Entropy and Energy Profiles of Chemical Reactions

Authors

Johannes C. B. Dietschreit, Massachusetts Institute of Technology
Dennis J. Diestler, University of Nebraska-Lincoln
Rafael Gómez-Bombarelli, Massachusetts Institute of Technology

Date of this Version

4-25-2023

Citation

Publisheed (2023) Journal of Chemical Theory and Computation

Comments

Used by permission.

Abstract

The description of chemical processes at the molecular level is often facilitated by use of reaction coordinates, or collective variables (CVs). The CV measures the progress of the reaction and allows the construction of profiles that track the evolution of a specific property as the reaction progresses. Whereas CVs are routinely used, especially alongside enhanced sampling techniques, links between profiles and thermodynamic state functions and reaction rate constants are not rigorously exploited. Here, we report a unified treatment of such reaction profiles.

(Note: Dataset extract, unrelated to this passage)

(mark 20%). This met our marks. That polarisation, against √3 times the remanent one of (111) HfO2 films with Ce, Y or Zr: 2.1 times as large on 5 values (mark 20%); the changes are 46% off; 2 of 2 go the right way. This missed our marks. A remanent value counts only the part of a film that is polar and switches."], "members": [{"member": "HfO2", "r²SCAN+rVV10": 51.2, "r²SCAN": 49.6, "PBEsol": 51.5, "LDA": 53.8}, {"member": "ZrO2", "r²SCAN+rVV10": 50.3, "r²SCAN": 48.5, "PBEsol": 50.9, "LDA": 52.4}], "agreement": {"margin": 0.3, "all methods": {"on_each_member's_sign": {"agree": 2, "disagree": 0}, "on_each_pair's_order": {"agree": 1, "disagree": 0}}, "r²SCAN against r²SCAN+rVV10": {"on_each_member's_sign": {"agree": 2, "disagree": 0}, "on_each_pair's_order": {"agree": 1, "disagree": 0}, "mean_difference": -1.7, "mean_absolute_difference_as_percent_of_the_mean_size": 3.3, "mean_absolute_difference_in_changes_between_members_as_percent_of_their_mean_size": 22.2}, "PBEsol against r²SCAN+rVV10": {"on_each_member's_sign": {"agree": 2, "disagree": 0}, "on_each_pair's_order": {"agree": 1, "disagree": 0}, "mean_difference": 0.45, "mean_absolute_difference_as_percent_of_the_mean_size": 0.9, "mean_absolute_difference_in_changes_between_members_as_percent_of_their_mean_size": 33.3}, "LDA against r²SCAN+rVV10": {"on_each_member's_sign": {"agree": 2, "disagree": 0}, "on_each_pair's_order": {"agree": 1, "disagree": 0}, "mean_difference": 2.35, "mean_absolute_difference_as_percent_of_the_mean_size": 4.6, "mean_absolute_difference_in_changes_between_members_as_percent_of_their_mean_size": 55.6}}}, {"quantity": "the polarisation that reverses across the cation planes, in μC/cm²", "methods_and_checks": ["DFT, from structures that the learned potential PET-MAD proposed. Each semilocal functional has its own relaxations, and any other method is a single point on those of r²SCAN+rVV10. A film is a bulk cell, strained from its own composition's stress-free polar phase. The nearest checks against measurements follow, for r²SCAN+rVV10. The polarisation by the tetragonal route, against spontaneous ones inferred from Y-doped HfO2 films: 12% off on 3 values (mark 20%). This met our marks. That polarisation, against √3 times the remanent one of (111) HfO2 films with Ce, Y or Zr: 2.1 times as large on 5 values (mark 20%); the changes are 46% off; 2 of 2 go the right 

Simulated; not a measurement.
{"material": "amorphous Lu₀.₆Zr₀.₄O₁.₀₃N₀.₄₄ on GaN", "family": "amorphous insulators on GaN and silicon carbide", "design": {"channel": "GaN", "host": "Lu", "guest": "Zr", "share": 0.4, "nitrogen": 0.3}, "what": "one cell of amorphous Lu₀.₆Zr₀.₄O₁.₀₃N₀.₄₄", "formula": "Lu24Zr16N18O41", "method": "Quenched from the melt with the learned potential PET-MAD, which also gave the vibrations, and relaxed with its cell in r²SCAN (our DFT code). The gap with vibrations is from one snapshot, so its difference from the gap at rest is noisy. A gap is at Γ. It passes over one filled level for every 20 anions, and up to as many empty ones that are spread over fewer than ten atoms. The optical permittivity is from r²SCAN in VASP.", "check_against_measurements": {"summary": "Barriers for holes were compared with 18 photoemission values from three groups, mostly of simple oxides on GaN. A change of insulator within one group's values was 0.63 eV off, against 1.03 eV for predicting no change, but among the metal oxides alone it was hardly better than predicting no change. Barriers for electrons failed the same check (1.6 eV off, no better than no change), and oxynitrides, the interface's own dipole and the other properties are unchecked.", "properties": {"barrier for holes": {"bar": "missed, with an error in a change of 0.63 eV, where 0.5 was allowed and predicting no change gives 1.03", "least_change_taken_as_resolved": "0.65 eV"}}, "failed": {"barrier for electrons": "an error in a change of 1.63 eV, against a bar of 0.50 and 1.60 for predicting no change"}}, "known_limit": "Against 12 measured cases on GaN and SiC, ten of this method's conduction edges were within about 0.8 eV, as often high as low. MgO's was about 3 eV too low, and that of an oxide of Al and Ti 1.5 eV too high. So a change in the barrier for electrons between insulators was no better than predicting none.", "caveats": ["By our own rule, a cell is partly crystallised if its cations' strongest Bragg peak is over half a perfect crystal's. Glassy ones have 0.15 to 0.4 of it, and some lie between.", "The hybrid's gaps of these glasses can miss those of real films by about 2 eV either way. Silica's is 9.9 eV against a measured 8.9 (Afanas'ev and Stesmans, 2000), and MgO's barriers on GaN are 2.3 eV for holes and 0.1 for electrons, against a measured 1.2 and 2.8 (Supardan and colleagues, 2019)."], "quench_ps": 14.1, "partly_crystallised": false, "density_g_cm3": 7.54, "optical_permittivity_zz": 4.716, "gap_ev": {"r2scan": 2.886, "hse06": 3.697, "dielectric_dependent_pbe0": 4.14, "dielectric_dependent_pbe0_with_vibrations": 3.932}, "cations": {"Lu": {"anions_around": 5.833, "median_bond_angstrom": 2.239}, "Zr": {"anions_around": 5.688, "median_bond_angstrom": 2.124}}, "largest_force_left_ev_angstrom": 0.027, "structure_from_learned_potential": {"lattice_angstrom": [[11.3, 0.0, 0.0], [0.0, 11.3, 0.0], [0.0, 0.0, 11.3]], "sites_fractional": [["O", 0.6768, 0.7372, 0.43], ["Zr", 0.5406, 0.3122, 0.5815], ["N", 0.1178, 0.9546, 0.9332], ["O", 0.8644, 0.108, 0.8193], ["Lu", 0.1056, 0.5979, 0.106], ["Zr", 0.1046, 0.6717, 0.5948], ["N", 0.6332, 0.0382, 0.7292], ["Lu", 0.7961, 0.6556, 0.2894], ["O", 0.3662, 0.0189, 0.7615], ["O", 0.0229, 0.5448, 0.9417], ["Lu", 0.6332, 0.9573, 0.558], ["O", 0.5343, 0.4757, 0.9524], ["Zr", 0.6455, 0.5553, 0.8308], ["O", 0.9498, 0.3209, 0.9822], ["N", 0.7191, 0.2844, 0.6092], ["Lu", 0.4745, 0.5962, 0.0836], ["Lu", 0.1009, 0.2445, 0.6097], ["Lu", 0.3264, 0.8362, 0.4908], ["N", 0.9515, 0.6659, 0.433], ["Lu", 0.8407, 0.4373, 0.6538], ["O", 0.9868, 0.1704, 0.4792], ["O", 0.3859, 0.7308, 0.1936], ["Zr", 0.3174, 0.6461, 0.8226], ["Lu", 0.9558, 0.7039, 0.842], ["N", 0.4689, 0.1996, 0.1832], ["O", 0.6781, 0.089, 0.4197], ["O", 0.4428, 0.9463, 0.3881], ["O", 0.3383, 0.8253, 0.8686], ["N", 0.7679, 0.6313, 0.9375], ["Zr", 0.3469, 0.189, 0.7945], ["Zr", 0.3123, 0.5974, 0.3175], ["N", 0.1211, 0.4909, 0.5421], ["Lu", 0.5378, 0.8003, 0.2946], ["N", 0.4978, 0.6754, 0.7922], ["N", 0.1888, 0.2366, 0.9098], ["N", 0.6288, 0.9575, 0.2038], ["O", 0.9451, 0.6131, 0.6783], ["O", 0.9262, 0.849, 0.7023], ["O", 0.8479, 0.1649, 0.2661], ["Zr", 0.9976, 0.9107, 0.0685], ["Lu", 0.7816, 0.9341, 0.803], ["Lu", 0.2794, 0.8284, 0.0536], ["Lu", 0.0415, 0.1364, 0.2785], ["N", 0.1011, 0.083, 0.7065], ["O", 0.6787, 0.8124, 0.6859], ["N", 0.4677, 0.2289, 0.4402], ["Zr", 0.6973, 0.1969, 0.7867], ["O", 0.7077, 0.5765, 0.6483], ["Lu", 0.7287, 0.7922, 0.0589], ["Zr", 0.8286, 0.2111, 0.0799], ["N", 0.7427, 0.3692, 0.1169], ["O", 0.0257, 0.9705, 0.3605], ["O", 0.2887, 0.6273, 0.0021], ["O", 0.5128, 0.254, 0.7469], ["O", 0.8764, 0.8521, 0.9489], ["O", 0.6331, 0.6736, 0.1756], ["O", 0.344, 0.4618, 0.4304], ["Lu", 0.3607, 0.319, 0.3043], ["Lu", 0.5398, 0.6626, 0.5885], ["O", 0.15, 0.8621, 0.5771], ["O", 0.296, 0.6521, 0.6279], ["O", 0.1997, 0.7169, 0.4084], ["Lu", 0.809, 0.2352, 0.4428], ["O", 0.0035, 0.3441, 0.7319], ["O", 0.4706, 0.8517, 0.6101], ["Zr", 0.5029, 0.8709, 0.7879], ["O", 0.7531, 0.404, 0.8279], ["Lu", 0.5635, 0.3139, 0.05], ["Zr", 0.846, 0.4769, 0.0224], ["O", 0.4197, 0.4753, 0.204], ["Zr", 0.0991, 0.3916, 0.8698], ["O", 0.1391, 0.7209, 0.7787], ["O", 0.8197, 0.9258, 0.5017], ["O", 0.482, 0.4781, 0.6195], ["Zr", 0.2937, 0.4651, 0.6006], ["N", 0.8642, 0.8162, 0.2086], ["Lu", 0.0471, 0.7928, 0.3187], ["N", 0.1149, 0.7852, 0.1395], ["Zr", 0.024, 0.5034, 0.3889], ["O", 0.2852, 0.2868, 0.6422], ["O", 0.9214, 0.5547, 0.176], ["O", 0.8817, 0.408, 0.4475], ["O", 0.6165, 0.8901, 0.934], ["N", 0.1596, 0.5117, 0.2635], ["Lu", 0.8176, 0.7352, 0.5761], ["Lu", 0.9958, 0.9812, 0.5628], ["Zr", 0.0419, 0.1152, 0.8835], ["Lu", 0.2905, 0.1545, 0.0802], ["O", 0.2415, 0.4783, 0.7925], ["Lu", 0.797, 0.9747, 0.3069], ["O", 0.4364, 0.6948, 0.4261], ["O", 0.3655, 0.9866, 0.0852], ["N", 0.9861, 0.0892, 0.0921], ["O", 0.2107, 0.2117, 0.2467], ["Zr", 0.5226, 0.0963, 0.3253], ["Lu", 0.1974, 0.917, 0.7631], ["O", 0.4275, 0.1929, 0.9527], ["Lu", 0.5484, 0.0382, 0.0463], ["N", 0.6808, 0.1706, 0.9804]]}, "structure_after_r2scan": {"lattice_angstrom": [[11.095, -0.124, -0.08], [-0.124, 11.578, 0.209], [-0.08, 0.209, 11.264]], "sites_fractional": [["O", 0.6756, 0.7394, 0.4298], ["Zr", 0.5327, 0.316, 0.5781], ["N", 0.1251, 0.9558, 0.9352], ["O", 0.8666, 0.1064, 0.8162], ["Lu", 0.1072, 0.5992, 0.1093], ["Zr", 0.1062, 0.67, 0.5921], ["N", 0.6367, 0.0339, 0.7186], ["Lu", 0.7953, 0.6634, 0.2932], ["O", 0.3693, 0.0136, 0.7604], ["O", 0.0226, 0.5431, 0.9459], ["Lu", 0.6301, 0.9551, 0.5488], ["O", 0.5265, 0.4762, 0.9554], ["Zr", 0.643, 0.5547, 0.8338], ["O", 0.9511, 0.3265, 0.992], ["N", 0.7137, 0.2887, 0.6073], ["Lu", 0.4738, 0.595, 0.0864], ["Lu", 0.0937, 0.2486, 0.6106], ["Lu", 0.3258, 0.837, 0.4868], ["N", 0.9517, 0.6683, 0.4354], ["Lu", 0.8373, 0.4425, 0.6548], ["O", 0.9838, 0.1692, 0.4778], ["O", 0.3862, 0.7279, 0.1938], ["Zr", 0.3138, 0.6452, 0.8275], ["Lu", 0.9578, 0.7, 0.8431], ["N", 0.4628, 0.2076, 0.1787], ["O", 0.6806, 0.0886, 0.414], ["O", 0.4494, 0.948, 0.3901], ["O", 0.3415, 0.8221, 0.8719], ["N", 0.7661, 0.63, 0.9441], ["Zr", 0.3397, 0.1778, 0.7896], ["Zr", 0.3165, 0.5922, 0.327], ["N", 0.1206, 0.4974, 0.5426], ["Lu", 0.5376, 0.8032, 0.2921], ["N", 0.4983, 0.6778, 0.7968], ["N", 0.1852, 0.2349, 0.9094], ["N", 0.6273, 0.9633, 0.2029], ["O", 0.9442, 0.6155, 0.6804], ["O", 0.9331, 0.8511, 0.7003], ["O", 0.8489, 0.1714, 0.2626], ["Zr", 0.9981, 0.9092, 0.0683], ["Lu", 0.7895, 0.9331, 0.7961], ["Lu", 0.2819, 0.8295, 0.0548], ["Lu", 0.0418, 0.1382, 0.2771], ["N", 0.1106, 0.0848, 0.7048], ["O", 0.6805, 0.8139, 0.686], ["N", 0.4754, 0.2278, 0.434], ["Zr", 0.6945, 0.1873, 0.7775], ["O", 0.7066, 0.5823, 0.6497], ["Lu", 0.7295, 0.7884, 0.0528], ["Zr", 0.8286, 0.2113, 0.0748], ["N", 0.739, 0.361, 0.113], ["O", 0.0383, 0.9738, 0.3596], ["O", 0.2858, 0.6253, 0.0074], ["O", 0.5087, 0.2423, 0.7403], ["O", 0.8813, 0.8462, 0.9448], ["O", 0.631, 0.6792, 0.1775], ["O", 0.3493, 0.4536, 0.4395], ["Lu", 0.3611, 0.3216, 0.3026], ["Lu", 0.5353, 0.6632, 0.5936], ["O", 0.153, 0.8628, 0.5744], ["O", 0.2989, 0.6494, 0.6309], ["O", 0.1989, 0.7147, 0.4091], ["Lu", 0.8054, 0.2377, 0.4392], ["O", 0.9994, 0.3447, 0.7336], ["O", 0.4672, 0.8493, 0.6107], ["Zr", 0.5052, 0.8682, 0.786], ["O", 0.7569, 0.4148, 0.8316], ["Lu", 0.561, 0.3081, 0.0369], ["Zr", 0.8444, 0.4769, 0.0284], ["O", 0.421, 0.4835, 0.2168], ["Zr", 0.0942, 0.3878, 0.8755], ["O", 0.1419, 0.7206, 0.7795], ["O", 0.8223, 0.9249, 0.4948], ["O", 0.4837, 0.4788, 0.63], ["Zr", 0.2931, 0.4667, 0.6109], ["N", 0.8649, 0.8219, 0.2078], ["Lu", 0.0496, 0.7989, 0.32], ["N", 0.114, 0.7832, 0.1405], ["Zr", 0.019, 0.5086, 0.3872], ["O", 0.2825, 0.2892, 0.6422], ["O", 0.9167, 0.5559, 0.1847], ["O", 0.8814, 0.407, 0.4511], ["O", 0.6192, 0.893, 0.933], ["N", 0.1605, 0.5111, 0.2682], ["Lu", 0.8173, 0.7384, 0.5768], ["Lu", 0.0021, 0.9817, 0.5571], ["Zr", 0.0467, 0.1094, 0.88], ["Lu", 0.2884, 0.1495, 0.0817], ["O", 0.2393, 0.4787, 0.7978], ["Lu", 0.7987, 0.9796, 0.3005], ["O", 0.4356, 0.6977, 0.4279], ["O", 0.3637, 0.9847, 0.0997], ["N", 0.9832, 0.0839, 0.0912], ["O", 0.2101, 0.2153, 0.2431], ["Zr", 0.5215, 0.0999, 0.318], ["Lu", 0.1981, 0.9133, 0.7643], ["O", 0.4245, 0.1785, 0.9481], ["Lu", 0.5477, 0.0338, 0.0392], ["N", 0.679, 0.1692, 0.9716]]}, "run_times": ["r²SCAN and HSE06 on the channel's crystal in our DFT code (4 atoms): 11 s on 16 vCPUs (Intel Xeon).", "melt, quench and vibrations of the glass with PET-MAD, 6 runs (99 atoms): 1,496 to 2,060 s each on 4 vCPUs (AMD EPYC).", "r²SCAN relaxation of the glass in our DFT code, 6 runs (99 atoms): 400 to 1,873 s each on 16 vCPUs (Intel Xeon).", "levels of the glass in our DFT code, once with HSE06 and twice with dielectric-dependent PBE0, 6 runs (99 atoms): 741 to 2,128 s each on 16 vCPUs (Intel Xeon).", "melt and quench of the insulator on the channel with PET-MAD, 10 runs (287 atoms): 1,077 to 1,983 s each on 16 vCPUs (AMD EPYC).", "r²SCAN relaxation of the stack in our DFT code, 10 runs (377 atoms): 534 to 1,652 s each on 16 vCPUs (Intel Xeon)."]}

Tractable expressions are derived for the free-energy, internal-energy, and entropy profiles as functions of only the CV. We demonstrate the ability of this treatment to extract quantitative insight from the entropy and internal-energy profiles of various real-world physicochemical processes, including intramolecular organic reactions, ionic transport in superionic electrolytes, and molecular transport in nanoporous materials.